How would I visualize the amount of time that's passed between dates? - graph

If I had a product and wanted to visualize the amount of time that has passed between releases of that product, what type of graph would I use? What I'm trying to show is the average amount of time that has passed between release cycles, as well as (approximately) how far through the current release cycle we currently are.
The best I could come up with is a horizontal bar graph. Each bar would have a date associated with it that marked a particular release, and the length of the bar could indicate how much time has passed, maybe even list the exact number of days, but I could imagine that being slightly confusing, e.g. is that the amount of time that's passed before that release or after that release?
I imagine there must be a better way to visualize this.
UPDATE: I think I may have explained it poorly; let me try another approach. This buying guide does almost exactly what I want. It's compact, it lists when the releases happened, you can see roughly how long one release took compared to another (relatively), and the unfinished release is shown so you can get an idea of about how far through the average cycle you are. But one of the problems it has is that it is difficult to tell whether a particular stretch of time in between releases came before a particular date or afterwards. I was thinking about making the bars bigger and putting in the number of days too, which would only make the before/after ambiguity worse. So my question is, how can this chart be improved to be more visually intuitive? Thanks!

From your Question and your comments to the two answers prior to mine, your dataviz technique will have to
show the amount of time that has
passed between release cycles;
show both absolute and relative (i.e., time elapsed within a
release cycle as well as between them) which
is practically awkward because, as
you said, either you're forced to use
a tiny font to fit your plot on an
8.5 x 11 page, or the plot is so wide that it doesn't conveniently print
and it's too difficult for a readerto
capture in a single glance; and
show progress w/r/t the next target release
For the first item, i just used an axis scaled to time (x-axis). For the second, i used the y axis to represent intra-project time--where as, time between projects is on the x-axis.
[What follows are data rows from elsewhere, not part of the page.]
Compound; Symmetry; System; Method; Remark; Result
CoNiSi2; Pmn21; (010) surface, 10.3 Å film; DFT (LDA); -; "nearest-neighbor distance averaged over all atoms 2.241 Å; film thickness t from the outermost nuclear positions 9.374 Å; minimum interatomic distance 2.235 Å"
Ta2O5; Cmmm; (010) surface, 6.6 Å film; DFT-PBE; -; "nearest-neighbor distance averaged over all atoms 1.941 Å; film thickness t from the outermost nuclear positions 4.548 Å; minimum interatomic distance 1.892 Å"
BiFeO3 (BFO); R3c, rhombohedral; (11-20)-oriented surface, film 8.2 angstroms in thickness; DFT-PBEsol; not the ground state; "nearest-neighbor distance averaged over all atoms 1.959 Å; film thickness t from the outermost nuclear positions 7.419 Å; minimum interatomic distance 1.792 Å"
MnAs (manganese arsenide); Pnma, orthorhombic; (100)-oriented surface, film 8.1 angstroms in thickness; DFT-PBEsol; -; "nearest-neighbor distance averaged over all atoms 2.406 Å; film thickness t from the outermost nuclear positions 8.030 Å; minimum interatomic distance 2.367 Å"
CdCl2-type CoCl2; R-3m; sheet, 2 layers; rVV10; -; "nearest-neighbor distance averaged over all atoms 2.455 Å; geometric thickness (center to center of the outermost atoms) 8.402 Å; mean spacing of neighbouring layers 5.714 Å"
NiAl2; Immm; (001) surface, 8.0 Å film; DFT-PBE; -; "nearest-neighbor distance averaged over all atoms 2.571 Å; film thickness t from the outermost nuclear positions 6.726 Å; minimum interatomic distance 2.556 Å"
TaHfC2; P4/mmm, tetragonal; (110)-oriented surface, film 6.8 angstroms in thickness; DFT-PBEsol; -; "nearest-neighbor distance averaged over all atoms 2.203 Å; film thickness t from the outermost nuclear positions 4.583 Å; minimum interatomic distance 2.087 Å"
GaAlIn3P5; Cm, monoclinic; (010)-oriented surface, film 6.0 angstroms in thickness; DFT-PBEsol; -; "nearest-neighbor distance averaged over all atoms 2.409 Å; film thickness t from the outermost nuclear positions 4.580 Å; minimum interatomic distance 2.316 Å"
Computed values

r2SCAN+rVV10 predicts that an N atom (in C6H6N; bonded to H and C, and to Si of the surface) of the adsorbed product of the step OH* + aniline → NHPh* + H2O on low-cristobalite SiO₂ (101) facet terminated by single silanols at 4.9/nm² (coverage 0.61 × 10¹⁴ cm⁻²) (remark: the product may have lower forms) has a N-H bond distance of 1.01 angstrom, a N-C bond distance of 1.39 angstrom, an adsorbate–surface N–Si bond length of 1.71 angstrom and a height along the surface normal, measured from the adsorbate-free slab's topmost heavy atom of 0.1 angstrom.
r2SCAN+rVV10 predicts that a surface N atom (bonded to H and Si, and to Hf of the adsorbate; accepting an H bond from N; 0.1 Å above the adsorbate-free surface's top heavy atom) beside the adsorbed product of the step N-Hf(NMe2)3* + N2H4 → N-Hf(NMe2)2(NHNH2)* + HNMe2 (earlier: Hf(NMe2)4 binds at N-H and loses NMe2 as HNMe2) on β-Si3N4(0001) with 6.0 NH2 and 6.0 NH per nm² (coverage 0.67 per nm²) (remark: the product may have lower forms) has a N-H bond distance of 1.01 angstrom, a N-Si bond distance of 1.70 angstrom, an interatomic distance of the N-Hf bond (substrate to adsorbate) of 2.11 angstrom and a H···A hydrogen-bond length (accepted from N) of 2.30 angstrom.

DFT results

Q: What does r²SCAN+rVV10 give for CsCoTiO4 (space group P21/m)?
A: The crystal density is 5.01 g/cc, the signed distance to the hull of all other phases (positive above) is 42 meV per atom and the cohesive energy of the solid is 5.51 eV/atom.

Q: What does r²SCAN give for GaSn2Br5 (space group #2)?
A: The crystal density is 4.51 g/cc, the signed distance to the hull of all other phases (positive above) is 49 meV per atom and the cohesive energy of the solid is 2.75 eV/atom.

Q: What does r²SCAN give for A15 V3Pt?
A: The crystal density is 10.49 g/cc, the cohesive energy of the solid is 5.42 eV/atom and the total DOS at the Fermi energy is 1.03 per eV per atom.

Q: What does r²SCAN give for LiFeAlSi (space group #216) (spin-paired calculation)?
A: The crystal density is 4.27 g/cc, the cohesive energy of the solid is 3.72 eV/atom and the total DOS at the Fermi energy is 0.854 per eV per atom.

Q: What does r²SCAN+U give for Li3FeMoO5 (space group #2)?
A: The crystal density is 4.53 g/cc and the signed distance to the hull of all other phases (positive above) is 20 meV per atom.

Q: What does r²SCAN+rVV10 give for Hg2AsF3 (space group #166)?
A: The crystal density is 6.54 g/cc, the signed distance to the hull of all other phases (positive above) is 134 meV per atom and the cohesive energy of the solid is 2.60 eV/atom.

Measurements on CrO(OH) (bracewellite, Pnma) find a density of 4.286 g/cm³ (X-ray density).
Task: estimate the r²SCAN+rVV10 result for CrO(OH) (space group R3m).
Answer: crystal density 4.13 g/cc, signed distance to the hull of all other phases (positive above) 19 meV per atom and cohesive energy of the solid 4.91 eV/atom

Q: What does r²SCAN give for RbNi2Se3 (space group #166)?
A: The crystal density is 5.03 g/cc, the signed distance to the hull of all other phases (positive above) is 2 meV per atom and the cohesive energy of the solid is 3.59 eV/atom.

Q: What does r²SCAN give for PtSbSe (space group #19)?
A: The crystal density is 9.75 g/cc, the signed distance to the hull of all other phases (positive above) is 91 meV per atom, the cohesive energy of the solid is 3.99 eV/atom and the total DOS at the Fermi energy is 0.40 per eV per atom.

Task: estimate the r²SCAN result for MgCN2 (space group #160).
Answer: crystal density 2.02 g/cc, signed distance to the hull of all other phases (positive above) 169 meV per atom and cohesive energy of the solid 5.31 eV/atom

Task: estimate the r²SCAN result for CsAg3Te2 (space group C2/m).
Answer: crystal density 6.47 g/cc, signed distance to the hull of all other phases (positive above) -22 meV per atom and cohesive energy of the solid 2.80 eV/atom

Q: What does r²SCAN give for KIn(SO4)2 (space group #148)?
A: The crystal density is 3.51 g/cc, the signed distance to the hull of all other phases (positive above) is -35 meV per atom and the cohesive energy of the solid is 4.42 eV/atom.

Task: estimate the r²SCAN result for CaAuZn (space group #62).
Answer: crystal density 7.94 g/cc, signed distance to the hull of all other phases (positive above) -34 meV per atom, cohesive energy of the solid 2.99 eV/atom and total DOS at the Fermi energy 0.53 per eV per atom

Task: estimate the r²SCAN result for TmTl8 (space group #139).
Answer: crystal density 11.71 g/cc, signed distance to the hull of all other phases (positive above) 79 meV per atom and total DOS at the Fermi energy 0.42 per eV per atom

Task: estimate the r²SCAN result for YHO (space group P-43m).
Answer: crystal density 4.54 g/cc, signed distance to the hull of all other phases (positive above) 44 meV per atom and cohesive energy of the solid 5.56 eV/atom

Task: estimate the r²SCAN result for RbCo2As2 (space group #139).
Answer: crystal density 5.81 g/cc, signed distance to the hull of all other phases (positive above) -50 meV per atom, cohesive energy of the solid 3.55 eV/atom and total DOS at the Fermi energy 0.36 per eV per atom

Simulation summary

When the first transition state in the aqueous cleavage of the Ti-O bond of Ti(OH)3-OSi(OH)3 (a cluster model of a silicate of Ti) by H2O2 (keeping its O-O bond) (3 further explicit waters, etchant at 1 mol/L, a path on which the metal first binds the new group; at this point: Ti-O forms) is calculated with ωB97M-V/SMD//B3LYP-D4, the Wiberg bond index of the Ti–O bond to the leaving group is 0.20, the IAO net charge q(Ti) of the central atom is 1.52 e, the IAO charge on the leaving O is -0.89 e and the bond order (Wiberg) of the nascent Ti–O bond is 0.05. We ran ωB97M-V/SMD//B3LYP-D4 on the 2nd intermediate in Ti-O cleavage with H$_2$PO$_4$⁻(aq) as the etching species and the Ti(OH)$_3$-OTi(OH)$_3$ cluster standing in for TiO$_2$ (3 further explicit waters, etchant at 1 mol/L, a path on which the metal first binds the new group; at this point: with the bond whole and a new group other than water on the metal) and found that its Wiberg bond index of the Ti–O bond to the leaving group is 0.89, its IAO net charge q(Ti) of the central atom is 1.45 e and its IAO charge on the leaving O is -0.73 e.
Task: estimate the r2SCAN meta-GGA result for a Zn atom (bonded to 4 O; 3.46 Å from the defect) at an O vacancy holding one H (charge -1; as H on metal; the missing O was bonded to 3 In and 1 Ga; nearest metals In at 1.6 Å, In at 1.8 Å, In at 2.2 Å, Zn at 3.5 Å and Ga at 3.6 Å) in glassy InGaZnO₄ (remark: such values missed their lab check; a learned potential made the glass; metals trap two of the electrons, and in HSE06 such forms are almost never as stable as charge +1).
Answer: zinc-67 quadrupolar coupling C_Q -14.2 MHz and EFG tensor asymmetry 0.60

Computed values

K$_{4}$P$_{21}$I (#63) was studied in r2SCAN+rVV10, where its number of 3p electrons per potassium atom in filled states equals 6.0, its centre of gravity of the occupied K 3p states with respect to the top of the valence band equals -13.84 eV, its number of 3p electrons per phosphorus atom in filled states equals 3.4, its number of 5p electrons per iodine atom in filled states equals 5.7 and its centre of gravity of the occupied I 5p states with respect to the top of the valence band equals -1.90 eV.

formula; space group; system; theory; remark; result
Sn3GeI8; R-3m; -; LDA; -; "hole mass (harmonic mean over directions) 0.904 m_e; shear modulus (Hill average) 7.94 GPa; Young's modulus (Hill average) 20.63 GPa; elastic constant C11 34.29 GPa; elastic constant C12 12.45 GPa; elastic constant C13 10.30 GPa"
2H-WTe2; P63/mmc; sheet, 2 layers; rev-vdW-DF2; -; hole mass (harmonic mean over directions) 0.417 m_e
GeO; -; sheet; PBEsol; -; hole mass (harmonic mean over directions) 2.121 m_e
W₃MoSe₄TeS₃; Pm; -; PBEsol; -; hole mass (harmonic mean over directions) 0.826 m_e
ScGe₂SbS₅; P3m1; -; LDA; -; hole mass (harmonic mean over directions) 0.573 m_e
Sr₃ZrTi₂O₉; P3̄m1; -; PBEsol; doubtful; hole mass (harmonic mean over directions) 1.166 m_e
MgZnSn2O6; R3; -; r²SCAN; -; hole mass (harmonic mean over directions) 2.088 m_e
Cd₂Zn₃S₃Se₂; R3m; -; PBE; -; hole mass (harmonic mean over directions) 0.329 m_e
Ga₄TeSeS₂; Cm; two-dimensional crystal, 2 ML; MS2; -; hole mass (harmonic mean over directions) 0.213 m_e
SnGe₃AsS₂Cl; Pm; -; LDA; -; hole mass (harmonic mean over directions) 0.676 m_e
ScInAl₂N₄; R3̄m; -; PBE; -; "hole mass (harmonic mean over directions) 0.693 m_e; shear modulus (Hill average) 135.2 GPa; Young's modulus (Hill average) 333.6 GPa; elastic constant C11 414.6 GPa; elastic constant C12 125.1 GPa"
ScIn₂Al₃N₆; Cm; -; PW91; -; hole mass (harmonic mean over directions) 1.109 m_e
HfTi₃O₈; Amm2; -; r²SCAN; -; "hole mass (harmonic mean over directions) 1.513 m_e; highest zone-centre vibration of the computed cell 787.7 cm⁻¹"
Li₉P₂N; R3̄m; -; optB88-vdW; -; hole mass (harmonic mean over directions) 0.946 m_e
Th₂Se₃S₃; Pm; -; LDA; -; "hole mass (harmonic mean over directions) 0.954 m_e; energy of mixing from ThSe3 and ThS3 in the P21/m structure 12.29 meV/atom"
WSSe; P-3m1; sheet, 2 layers; WC; -; hole mass (harmonic mean over directions) 1.242 m_e
3R-MoSSe; -; two-dimensional crystal, 1L; LDA; -; hole mass (harmonic mean over directions) 0.670 m_e
MgCdCr4Se8; F-43m; -; PBEsol+U; -; "hole mass (harmonic mean over directions) 0.469 m_e; largest spin moment on one atom 3.401 μB; energy of mixing from CdCr2Se4 and MgCr2Se4 in the Fd-3m structure -0.094 meV/atom"
Mg₂Cd₂HgTe₃Se₂; C2; -; r²SCAN; -; "hole mass (harmonic mean over directions) 0.308 m_e; energy of mixing from Mg2Cd2HgTe5 and Mg2Cd2HgSe5 in the C2 structure 22.00 meV/atom"
Al₃InGa₄As₈; R3m; -; PBE; -; hole mass (harmonic mean over directions) 0.125 m_e
In₃GaAlP₅; Imm2; -; rev-vdW-DF2; -; hole mass (harmonic mean over directions) 0.189 m_e
SnGe2SiO8; C2; -; LAK; -; hole mass (harmonic mean over directions) 3.663 m_e
PdAsP; Cc; -; LDA; doubtful; hole mass (harmonic mean over directions) 0.684 m_e
BiSbS₃; Cm; two-dimensional crystal, 1L; r²SCAN; -; hole mass (harmonic mean over directions) 1.413 m_e
WMoTe4; Pmma; sheet, 2 layers; vdW-DF; -; hole mass (harmonic mean over directions) 0.586 m_e
CsRbTeSe4; Cm; -; PBE; doubtful; hole mass (harmonic mean over directions) 0.594 m_e
GaAlAsSb; R3m; -; PBEsol; -; "hole mass (harmonic mean over directions) 0.109 m_e; shear modulus (Hill average) 34.84 GPa; Young's modulus (Hill average) 87.80 GPa; elastic constant C11 114.5 GPa; elastic constant C12 37.84 GPa"
W2S3Se; Cm; sheet, 1 layer; LDA; -; hole mass (harmonic mean over directions) 0.447 m_e
Na3Ag2Cl5; Immm; -; r²SCAN; doubtful; hole mass (harmonic mean over directions) 1.301 m_e
Sb₂NbAsO₁₀; Amm2; -; PBE; -; "hole mass (harmonic mean over directions) 1.859 m_e; highest zone-centre vibration of the computed cell 907.3 cm⁻¹"
ilmenite-type LiTaO₃; -; -; r²SCAN; -; hole mass (harmonic mean over directions) 1.718 m_e
BN; Fmm2; two-dimensional crystal, 1L; non-SCC DFTB+LJ (tight binding); -; hole mass (harmonic mean over directions) 0.650 m_e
| formula | space group | case | method | theoretical energy band gap [eV] | experimental value |
|---|---|---|---|---|---|
| monoclinic Fe5Pt2 | C2/m, No. 12 | - | GGA-PBEsol | 0.0 | - |
| Rh2O3 | R-3c | +1.6% biaxial strain in the (0001) plane | r²SCAN | 0.8 | unstrained Rh2O3 (I, R-3c): band gap = 1.4 eV |
| Sn2SSe2Te | P3m1 | on the lattice of Mo2SSe2Te | HSE | 0.0 | - |
| tetragonal Hf3SnS8 | P-4m2, No. 115 | - | r2SCAN+rVV10 | 0.0 | - |
| monoclinic MgZnGe2O4 | Pm, No. 6 | Pm order with 50% unlike pairs | HSE06@PBE | 3.1 | - |
| rhombohedral magnesium metagermanate (MgGeO3) | R-3, No. 148 | on the lattice of MgSiO3 | revPBE+D3(BJ) | 4.9 | unstrained MgGeO3 (Pbca): optical gap = 5.68 eV (polycrystal, 295 K, diffuse reflectance) |
| α-lithium metaaluminate | R-3m, No. 166 | - | GW (G0W0@PBEsol) | 9.3 | - |
| tetragonal tungsten triselenide (WSe3) | P-421m, No. 113 | +0.8% biaxial strain in the (001) plane | HSE | 0.7 | - |
| triclinic In2Al2SbPAs2 | P1, No. 1 | - | r²SCAN | 0.6 | - |
| trigonal Ge3Br2I4 | P-3m1, No. 164 | - | HSE06@PBE | 1.8 | - |
| trigonal C5Si | P3m1, No. 156 | -0.75% biaxial strain in the (0001) plane | PBE0 | 2.7 | - |
| tetragonal lithium orthothiophosphate (Li3PS4) | I-42m, No. 121 | -1% uniaxial strain along [110] | HSE06@PBE | 4.0 | - |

Doing this, keeps the plot size manageable. For the third item, i prefer to represent duration differently for cases like this--i.e., where there's a definite start and a definite finish. In other words, when my boss asks me how a certain project is going, i think i naturally say "50% complete" or something like that, rather than "we are four weeks into it". I think thermometer symbols can be visually intuitive here--i.e., you show progress by filling a container.
So in the plot below, i show five separate projects (versions 1 through 5); the x-axis is in weeks and shows how far apart in time are the project start dates for each. The y-axis (which i didn't show, instead relying on the color fill in the thermometer symbol to show "degree of completion of each project.
I created this plot in R (using only libraries in the base install).
Here's the code:
# synthetic data:
x = c(1, 10, 22, 40, 58) # x-axis
y = c(2, 5.5, 9, 12.4, 15.0) # y-axis
z = c(1, 0.9, 0.80, 0.67, 0.25) # % fill for thermometer symbols
# create the plot:
plot(x, y, ann=F, axes=F, type="n")
symbols(x, y, thermometers=cbind(0.5, 4, z), inches=1.2, fg=rep(3, 5),
ann=F, axes=F)
axis(side=1, at=xt, lwd.ticks=1.3, col="steelblue4", col.ticks="red")
A few comments in case you're not familiar with R. First, the plot, and axis function calls could have been omitted. The other three are purely for aesthetics:
plot was called to create a plot with no data, no labels, and no visible axis, so that i could draw my custom axis later and leave the y-axis out entirely;
axis is just for drawing a custom x-axis, with the tick marks where i wanted them.
symbols is the only call required.
The 'thermometer' argument is a matrix in which the first two columns are the symbol width and height, respectively, and the third column is the % filled ('z'); 'inches' is the actual symbol size, and 'fg' is the fill color for each symbol, i.e., 'rep(3,5) just means '3' repeated 5 times, where '3' is just a convenience symbol for the lovely green color you see below.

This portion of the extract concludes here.